### Requirement
According to the article on progressives and patriotism, what is the title of the book that Billy Bragg published in 2006?

In an article in Dutch newspaper Trouw (31.03.2018, Letter & Geest, pp 4–8), Femke Halsema (former leader of the Dutch Green-Left party, criminologist and sociologist) laments the fact that conservative politicians seem to have “stolen” the values of national pride.
This is something I have been feeling for a while and her article at last pushed me into writing this piece. My first intervention on this topic was to play William Blake’s Jerusalem very loudly to a progressive conference in London about 10 years ago accompanied by images of things that the UK should be proud of. The reception was very mixed. Some people felt liberated and uplifted, others felt very uncomfortable and downright hostile.
In 2006 the well-known British folk singer Billy Bragg published a book called The Progressive Patriot — A Search for Belonging. It is a story of his struggle with feeling hemmed in by extreme rightwing fascists calling for all foreigners to be exported combined with religious extremists carrying out terrorist bombings and killing innocent people. As a progressive activist, how do you position yourself in that debate?
There is no doubt in my mind that it is a critical question for progressive thinkers, politicians and activists to answer. If progressives vacate the ground of patriotism and identity then it will be filled by ethnocentric voices driven by fear.
Understanding the Challenge
As the scenes have unfolded of populist politicians gaining ground and progressive politicians failing to find an adequate response, there is a map of reality that has always been at the back of my mind.
Ever since the murders of politician Pim Fortuyn and journalist Theo van Gogh, the Netherlands has been struggling with the appearance of populist politics that seem to strike a chord with a significant segment of the population. The latest and currently most impactful of those is Geert Wilders. Leaders from mainstream parties have systematically failed to engage with Wilders and others of his kind effectively, leaving the door open to an increasing vote for a politics that is dangerously ethno-centric and shortsighted.
The work of Dr Don Beck provides a map for understanding the dynamics around a politician such as Wilders and the pointers for an effective engagement strategy.
Two elements are key to that map: 1. An understanding of individual and collective stages of values-based development, as outlined in developmental psychology; 2. An understanding of the Assimilation and Contrast Effect (ACE) that describes how extreme positions interact with more mainstream positions.
Understanding Individual and Collective Development
This table summarises the research carried out into the development of value systems in individuals and collectives initially by Prof Clare W Graves and later applied in the South Africa transition out of apartheid by Dr Don E Beck:
What becomes clear as one studies the above map, is that Wilders and populist politicians generally appeal to the population with a center of gravity in the Red Power-Driven value system, combined with tinges of Purple safety and belonging needs and Blue One-Truth authority needs. The reason that more progressive politicians fail to effectively engage the populists and the people who resonate with that tone is that they generally have a profile in Orange (success-driven scientific-rational) and Green (postmodern pluralism and tolerance). The ethno-centric energy of Purple-Red-Blue resonates with passion, emotion and clear positions, not with rational argumentation and relativising of values and behaviour. The task for progressives is to access the underlying motivational value system codes for populist politicians and their supporters while bringing in content that draws boundaries where needed and creates the conditions for a more informed and world-centric society.
Understanding Polarisation Dynamics
Dr Don Beck’s research into the Assimilation-Contrast Effect (ACE) builds on an understanding of the value systems above to show how they combine to create relative polarisation and reconciliation across groups. Populist politicians engage at levels 4 (Ideologues), 5 (Zealots) and 6 (Flamethrowers), trying to pull out the middle ground by casting Pragmatists and Conciliators in one group as compromisers and enemies of the group itself.

### Raw data
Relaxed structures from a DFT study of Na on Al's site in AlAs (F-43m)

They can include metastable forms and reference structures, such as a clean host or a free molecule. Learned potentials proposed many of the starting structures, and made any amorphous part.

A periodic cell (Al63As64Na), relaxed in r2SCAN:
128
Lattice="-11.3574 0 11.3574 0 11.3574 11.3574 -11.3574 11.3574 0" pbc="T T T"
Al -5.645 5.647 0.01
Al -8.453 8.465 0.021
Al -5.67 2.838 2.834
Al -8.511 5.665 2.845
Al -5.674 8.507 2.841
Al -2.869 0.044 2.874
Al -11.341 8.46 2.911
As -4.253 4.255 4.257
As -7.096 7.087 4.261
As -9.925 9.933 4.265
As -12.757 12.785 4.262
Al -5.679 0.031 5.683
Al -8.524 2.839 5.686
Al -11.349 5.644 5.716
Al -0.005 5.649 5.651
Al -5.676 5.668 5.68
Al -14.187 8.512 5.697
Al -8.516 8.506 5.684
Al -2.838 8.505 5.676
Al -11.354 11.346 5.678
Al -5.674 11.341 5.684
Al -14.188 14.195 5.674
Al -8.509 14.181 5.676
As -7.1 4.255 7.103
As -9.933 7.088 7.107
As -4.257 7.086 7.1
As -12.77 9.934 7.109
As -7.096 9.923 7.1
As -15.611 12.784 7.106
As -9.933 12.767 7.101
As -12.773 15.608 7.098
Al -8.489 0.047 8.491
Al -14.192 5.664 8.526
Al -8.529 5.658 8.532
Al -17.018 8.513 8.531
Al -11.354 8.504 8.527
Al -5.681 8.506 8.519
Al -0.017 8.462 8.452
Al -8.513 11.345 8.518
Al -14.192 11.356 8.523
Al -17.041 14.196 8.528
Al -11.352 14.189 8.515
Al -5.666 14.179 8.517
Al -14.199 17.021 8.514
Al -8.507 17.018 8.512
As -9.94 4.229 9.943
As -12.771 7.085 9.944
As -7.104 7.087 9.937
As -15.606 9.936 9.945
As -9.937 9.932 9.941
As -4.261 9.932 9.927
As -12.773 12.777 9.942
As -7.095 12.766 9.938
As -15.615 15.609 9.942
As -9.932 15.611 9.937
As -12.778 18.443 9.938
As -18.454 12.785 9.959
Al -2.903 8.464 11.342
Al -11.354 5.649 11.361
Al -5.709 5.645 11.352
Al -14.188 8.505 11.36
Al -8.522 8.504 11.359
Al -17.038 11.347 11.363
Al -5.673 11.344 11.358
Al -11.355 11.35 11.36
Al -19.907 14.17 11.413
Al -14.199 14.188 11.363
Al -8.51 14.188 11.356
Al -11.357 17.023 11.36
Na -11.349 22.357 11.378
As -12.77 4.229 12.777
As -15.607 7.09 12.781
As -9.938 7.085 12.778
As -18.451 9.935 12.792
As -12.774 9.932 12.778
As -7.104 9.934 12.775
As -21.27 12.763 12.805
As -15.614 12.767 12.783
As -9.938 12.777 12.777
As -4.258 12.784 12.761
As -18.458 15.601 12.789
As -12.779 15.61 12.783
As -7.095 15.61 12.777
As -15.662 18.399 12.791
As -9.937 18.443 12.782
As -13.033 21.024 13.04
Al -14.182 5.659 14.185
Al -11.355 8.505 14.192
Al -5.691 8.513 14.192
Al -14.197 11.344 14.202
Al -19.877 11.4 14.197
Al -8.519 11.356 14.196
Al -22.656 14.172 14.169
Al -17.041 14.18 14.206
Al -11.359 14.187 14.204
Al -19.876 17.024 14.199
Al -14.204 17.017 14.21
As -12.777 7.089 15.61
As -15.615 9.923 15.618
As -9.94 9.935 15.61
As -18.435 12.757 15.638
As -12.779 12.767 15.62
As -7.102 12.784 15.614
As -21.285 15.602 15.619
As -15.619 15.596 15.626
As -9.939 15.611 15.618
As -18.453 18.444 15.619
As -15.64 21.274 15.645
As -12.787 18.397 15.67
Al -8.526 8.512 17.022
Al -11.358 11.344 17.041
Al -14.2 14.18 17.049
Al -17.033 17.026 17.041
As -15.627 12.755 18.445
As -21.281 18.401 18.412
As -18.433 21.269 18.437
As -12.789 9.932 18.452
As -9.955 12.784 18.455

### Exercise solution
The Progressive Patriot — A Search for Belonging